Thai food at Thai restaurants — and their “signature dish” Pad Thai — are hugely popular in Cambridge, Kitchener and Waterloo. I’ve heard that MiMO Thai Kitchen in Waterloo has recently revamped their menu. It’s a place worth visiting a second (and third) time.

I wrote about them after visiting in late-2017 (that story is below). If you get there before I do, let me know what you think.

*****

]Previously published] A restaurateur friend introduced me to MiMO Thai Kitchen late last year. I’m very glad he did, although getting to the Spruce Street venue was – literally – a hell on wheels.

The roads in the Waterloo neighbourhood, a stone’s throw from King Street and University Avenue (and believe me, there were lots of stones around), were in complete subterranean-infrastructure upheaval during construction. Getting anywhere near the restaurant meant a risk of a cracked axle or an eviscerated oil pan. The roads are settled now, but then the restaurant demanded being gotten to, and I’ve since been several times.

What soon became evident – and which mimics much of the development around the universities where there is a captive audience of students – is that the new building model and business plan is pretty cunning: erect a high-rise apartment complex that will be filled with students looking for cheap food and rent the ground floor to inexpensive restaurants.

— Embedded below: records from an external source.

DFT results

Task: estimate the DFT (PBE) result for breithauptite (NiSb).
Answer: electronic density of states near the Fermi level (within about 0.2 eV) 0.549 states/eV per atom and mean carrier speed at the Fermi energy 5.899 10⁵ m/s

Q: What does DFT (r2SCAN) give for hexagonal VB2 (under 10 GPa)?
A: The electronic density of states near the Fermi level (within about 0.2 eV) is 0.363 states/eV per atom, the mean carrier speed at the Fermi energy is 5.309 10⁵ m/s, the polarization-averaged intraband plasma energy is 6.342 eV, the unscreened plasma energy in the basal plane is 5.984 eV, the intraband plasma frequency ωp (E ∥ c) is 7.003 eV and the directionally averaged resistivity–mean free path product is 7.095 10⁻¹⁶ Ω m².

Task: estimate the DFT (r2SCAN) result for V (Im-3m, #229).
Answer: electronic density of states near the Fermi level (within about 0.2 eV) 1.726 states/eV per atom and mean carrier speed at the Fermi energy 4.031 10⁵ m/s

Q: What does DFT (r2SCAN) give for LaGa2 (P6/mmm) (on the lattice of YGa2)?
A: The electronic density of states near the Fermi level (within about 0.2 eV) is 0.493 states/eV per atom, the mean carrier speed at the Fermi energy is 4.787 10⁵ m/s, the polarization-averaged intraband plasma energy is 3.979 eV, the unscreened plasma energy in the basal plane is 4.271 eV, the intraband plasma frequency ωp (E ∥ c) is 3.319 eV and the directionally averaged resistivity–mean free path product is 17.82 10⁻¹⁶ Ω m².

Task: estimate the DFT-LDA result for CuAl (P213) (remark: doubtful).
Answer: electronic density of states near the Fermi level (within about 0.2 eV) 0.213 states/eV per atom

Q: What does PBE+rVV10L give for VMoSi (F-43m, #216)?
A: The electronic density of states near the Fermi level (within about 0.2 eV) is 0.745 states/eV per atom, the mean carrier speed at the Fermi energy is 3.454 10⁵ m/s, the degree of spin polarisation around EF is 2.75 % and the maximum atom-resolved spin moment is 1.165 Bohr magnetons.

Q: What does DFT (PBE) give for TiMo2 (I4/mmm, #139)?
A: The electronic density of states near the Fermi level (within about 0.2 eV) is 0.805 states/eV per atom, the mean carrier speed at the Fermi energy is 4.725 10⁵ m/s, the polarization-averaged intraband plasma energy is 6.118 eV, the unscreened plasma energy in the basal plane is 6.827 eV, the intraband plasma frequency ωp (E ∥ c) is 4.369 eV and the directionally averaged resistivity–mean free path product is 7.631 10⁻¹⁶ Ω m².

Q: What does AM05 give for B2 RuGa (Pm-3m)?
A: The electronic density of states near the Fermi level (within about 0.2 eV) is 0.884 states/eV per atom and the mean carrier speed at the Fermi energy is 4.836 10⁵ m/s.

Q: What does DFT (PBEsol) give for LiGa (Fd-3m) (-2% biaxial strain in the (001) plane) (remark: doubtful)?
A: The electronic density of states near the Fermi level (within about 0.2 eV) is 0.130 states/eV per atom, the polarization-averaged intraband plasma energy is 3.087 eV, the unscreened plasma energy in the basal plane is 2.960 eV, the intraband plasma frequency ωp (E ∥ c) is 3.328 eV, the directionally averaged resistivity–mean free path product is 38.20 10⁻¹⁶ Ω m² and the basal-plane ρλ is 43.41 10⁻¹⁶ Ω m².

Task: estimate the DFT-LDA result for HfNbC2 (I41/amd, #141) (keeping the HfZrC2 lattice).
Answer: electronic density of states near the Fermi level (within about 0.2 eV) 0.295 states/eV per atom

Q: What does DFT (PBE) give for Hf2TaC3 (P-3m1, #164)?
A: The electronic density of states near the Fermi level (within about 0.2 eV) is 0.232 states/eV per atom.

Q: What does DFT (PBE) give for WHfC2 (P-6m2, #187)?
A: The electronic density of states near the Fermi level (within about 0.2 eV) is 0.638 states/eV per atom and the mean carrier speed at the Fermi energy is 3.179 10⁵ m/s.

Task: estimate the DFT (r2SCAN) result for L12 Pt3In (Pm-3m) (-1.5% biaxial strain in the (001) plane).
Answer: electronic density of states near the Fermi level (within about 0.2 eV) 0.700 states/eV per atom, mean carrier speed at the Fermi energy 4.153 10⁵ m/s, polarization-averaged intraband plasma energy 4.954 eV, unscreened plasma energy in the basal plane 5.032 eV, intraband plasma frequency ωp (E ∥ c) 4.794 eV and directionally averaged resistivity–mean free path product 9.574 10⁻¹⁶ Ω m²

Task: estimate the DFT-LDA result for LaZn3 (Pm-3m, #221).
Answer: electronic density of states near the Fermi level (within about 0.2 eV) 0.942 states/eV per atom

Task: estimate the DFT-LDA result for rock-salt LaTe (Fm-3m, #225).
Answer: electronic density of states near the Fermi level (within about 0.2 eV) 0.675 states/eV per atom and mean carrier speed at the Fermi energy 6.521 10⁵ m/s

Task: estimate the DFT (PBEsol) result for famatinite Cu3SbS4 (shear strain of +2.25% between the [110] and [001] directions).
Answer: electronic density of states near the Fermi level (within about 0.2 eV) 0.268 states/eV per atom, energy difference ΔE with respect to the unstrained lattice 1.176 meV/atom and tangential stress 0.872 GPa

Q: What does DFT (PBE) give for fcc Cu (+3% [111] uniaxial strain, lateral dimensions fixed)?
A: The electronic density of states near the Fermi level (within about 0.2 eV) is 0.296 states/eV per atom, the mean carrier speed at the Fermi energy is 11.19 10⁵ m/s, the polarization-averaged intraband plasma energy is 8.973 eV, the unscreened plasma energy in the basal plane is 8.991 eV, the intraband plasma frequency ωp (E ∥ c) is 8.937 eV and the directionally averaged resistivity–mean free path product is 6.886 10⁻¹⁶ Ω m².
When unstrained Cu (Fm-3m) is measured, the plasma energy is 8.8 eV (Drude fit to optical data), the plasma energy is 8.4 eV (300 K, infrared Drude fit) and the plasma energy is 9.04 eV (unscreened Drude value).

Task: estimate the DFT (PBE) result for hexagonal close-packed Lu ((0001) plane strained biaxially by +3%).
Answer: electronic density of states near the Fermi level (within about 0.2 eV) 1.732 states/eV per atom, mean carrier speed at the Fermi energy 2.948 10⁵ m/s, energy difference ΔE with respect to the unstrained lattice 16.09 meV/atom and mean in-plane stress σ∥ (positive = tensile) 2.959 GPa

Task: estimate the RPBE result for Hf2NbCN2 (P-3m1, #164).
Answer: electronic density of states near the Fermi level (within about 0.2 eV) 0.306 states/eV per atom

Q: What does DFT (PBE) give for Ti2InC (P63/mmc, #194) (under 5 GPa)?
A: The electronic density of states near the Fermi level (within about 0.2 eV) is 0.301 states/eV per atom.

Q: What does DFT (r2SCAN) give for IrCuAl2 (P4/mmm, #123)?
A: The electronic density of states near the Fermi level (within about 0.2 eV) is 0.252 states/eV per atom, the mean carrier speed at the Fermi energy is 7.402 10⁵ m/s, the isotropic shear modulus μ (Hill approximation) is 90.41 GPa, the Young's modulus (Voigt–Reuss–Hill average) is 233.2 GPa, the C11 is 282.6 GPa and the C12 is 133.3 GPa.

Task: estimate the DFT (r2SCAN) result for Ta2PtAl5 (P4/mmm, #123).
Answer: electronic density of states near the Fermi level (within about 0.2 eV) 0.761 states/eV per atom

Q: What does optB86b-vdW give for face-centered cubic Ir ((001) plane strained biaxially by -3%)?
A: The electronic density of states near the Fermi level (within about 0.2 eV) is 0.906 states/eV per atom, the mean carrier speed at the Fermi energy is 8.005 10⁵ m/s, the polarization-averaged intraband plasma energy is 10.89 eV, the unscreened plasma energy in the basal plane is 10.74 eV, the intraband plasma frequency ωp (E ∥ c) is 11.19 eV and the directionally averaged resistivity–mean free path product is 3.594 10⁻¹⁶ Ω m².
In experiments on Ir (Fm-3m), the product of resistivity and mean free path is 3.8 10⁻¹⁶ Ω m² (film, 295 K, by Fuchs' model, Fuchs-Sondheimer fit of resistivity against thickness).

Task: estimate the DFT (r2SCAN) result for niccolite (NiAs).
Answer: electronic density of states near the Fermi level (within about 0.2 eV) 0.476 states/eV per atom and mean carrier speed at the Fermi energy 6.526 10⁵ m/s

Q: What does DFT (r2SCAN) give for CuRh (P-3m1, #164) (keeping the RuRh lattice)?
A: The electronic density of states near the Fermi level (within about 0.2 eV) is 1.162 states/eV per atom, the mean carrier speed at the Fermi energy is 3.225 10⁵ m/s, the polarization-averaged intraband plasma energy is 6.018 eV, the unscreened plasma energy in the basal plane is 6.297 eV, the intraband plasma frequency ωp (E ∥ c) is 5.417 eV and the directionally averaged resistivity–mean free path product is 7.161 10⁻¹⁶ Ω m².

Task: estimate the DFT (PBE) result for NaTl-type LiZn (Fd-3m).
Answer: electronic density of states near the Fermi level (within about 0.2 eV) 0.315 states/eV per atom and mean carrier speed at the Fermi energy 9.955 10⁵ m/s

Task: estimate the DFT (r2SCAN) result for AuInSn (P4/nmm, #129).
Answer: electronic density of states near the Fermi level (within about 0.2 eV) 0.363 states/eV per atom

Q: What does DFT (PBE) give for B1 HfC (shear strain of +3% between the [001] and [110] directions)?
A: The electronic density of states near the Fermi level (within about 0.2 eV) is 0.140 states/eV per atom, the energy difference ΔE with respect to the unstrained lattice is 6.211 meV/atom and the tangential stress is 5.294 GPa.

Task: estimate the DFT (r2SCAN) result for NbTa2 (P-3m1, #164) (keeping the NbMo2 lattice).
Answer: electronic density of states near the Fermi level (within about 0.2 eV) 1.109 states/eV per atom, mean carrier speed at the Fermi energy 4.371 10⁵ m/s, polarization-averaged intraband plasma energy 7.683 eV, unscreened plasma energy in the basal plane 7.705 eV, intraband plasma frequency ωp (E ∥ c) 7.640 eV and directionally averaged resistivity–mean free path product 5.218 10⁻¹⁶ Ω m²

Q: What does MS2 give for ScPt2In (Fm-3m)?
A: The electronic density of states near the Fermi level (within about 0.2 eV) is 0.433 states/eV per atom and the mean carrier speed at the Fermi energy is 7.803 10⁵ m/s.

Task: estimate the DFT (PBEsol) result for AlVC2 (R-3m, #166).
Answer: electronic density of states near the Fermi level (within about 0.2 eV) 0.254 states/eV per atom, mean carrier speed at the Fermi energy 5.276 10⁵ m/s, isotropic shear modulus μ (Hill approximation) 153.0 GPa, Young's modulus (Voigt–Reuss–Hill average) 383.6 GPa, C11 492.3 GPa and C12 132.6 GPa

Q: What does DFT (PBE) give for Ti2AlC MAX phase ((0001) plane strained biaxially by +0.75%)?
A: The electronic density of states near the Fermi level (within about 0.2 eV) is 0.349 states/eV per atom, the energy difference ΔE with respect to the unstrained lattice is 1.505 meV/atom and the mean in-plane stress σ∥ (positive = tensile) is 2.449 GPa.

Ergo: students can easily tumble out of their apartment and into a restaurant without ever having to change out of their Walmart flannel pyjama pants, Hello Kitty slippers and goofy toques – that is, if they don’t want to Skip the Dishes and phone app it in. But what is revelatory is that there are few, if any, chain restaurant abominations here. There is surprisingly good food that is relatively inexpensive. Okay, so give one back to the students.

Simple design and decor with good food (Photo/Coppolino).

Inside, MiMO is long and slender – and stark. There’s a large area of bar-tyle seating, though the restaurant isn’t licensed. Long wooden tables, glowingly shellacked, are surrounded by simple chairs. The open quality and the minimal décor draw your attention to the half-dozen chalkboard menus. Order at the counter, pay, and they bring you the food. Menu items on the daily specials list are around the $10 mark.

Mussaman curry is a classic dish, and theories abound as to the name – some say it refers to Muslim; others to matsaman, a southern Thai dish. Either way, the MiMO version is a good one that is sweet and salty with beef, potatoes, carrots, galangal, lime and the creaminess that you can only get from coconut milk.

The “Five Flavour” dish with shrimp, broccoli and peppers seems a dish you could make at home — until you get to know that coconut milk. The spring roll appetizer has black mushroom and green onion with glass noodles.

Mussaman curry: sweet and meaty (Photo:/Andrew Coppolino).

A few dishes are both unusual and delicious: a ground chicken stir fry — pad krapow — with basil is somewhat odd in its presentation but the upshot is that it’s flavourful, nicely seasoned and topped with a fried egg. Basil beef is another solid dish, and I was hopeful for the sai ua northern Thai pork sausage with lemongrass and paprika: great flavour but over-cooked.

Pad krapow (Photo/Andrew Coppolino).

The favourite though is khao piek sen, tapioca noodles with fried garlic and chili oil. A dish of northern Thailand, it’s a simple and creamy bowl of goodness that I would, in fact, crack an axle to get to.

A favorite: khao piek sen (Photo/Andrew Coppolino).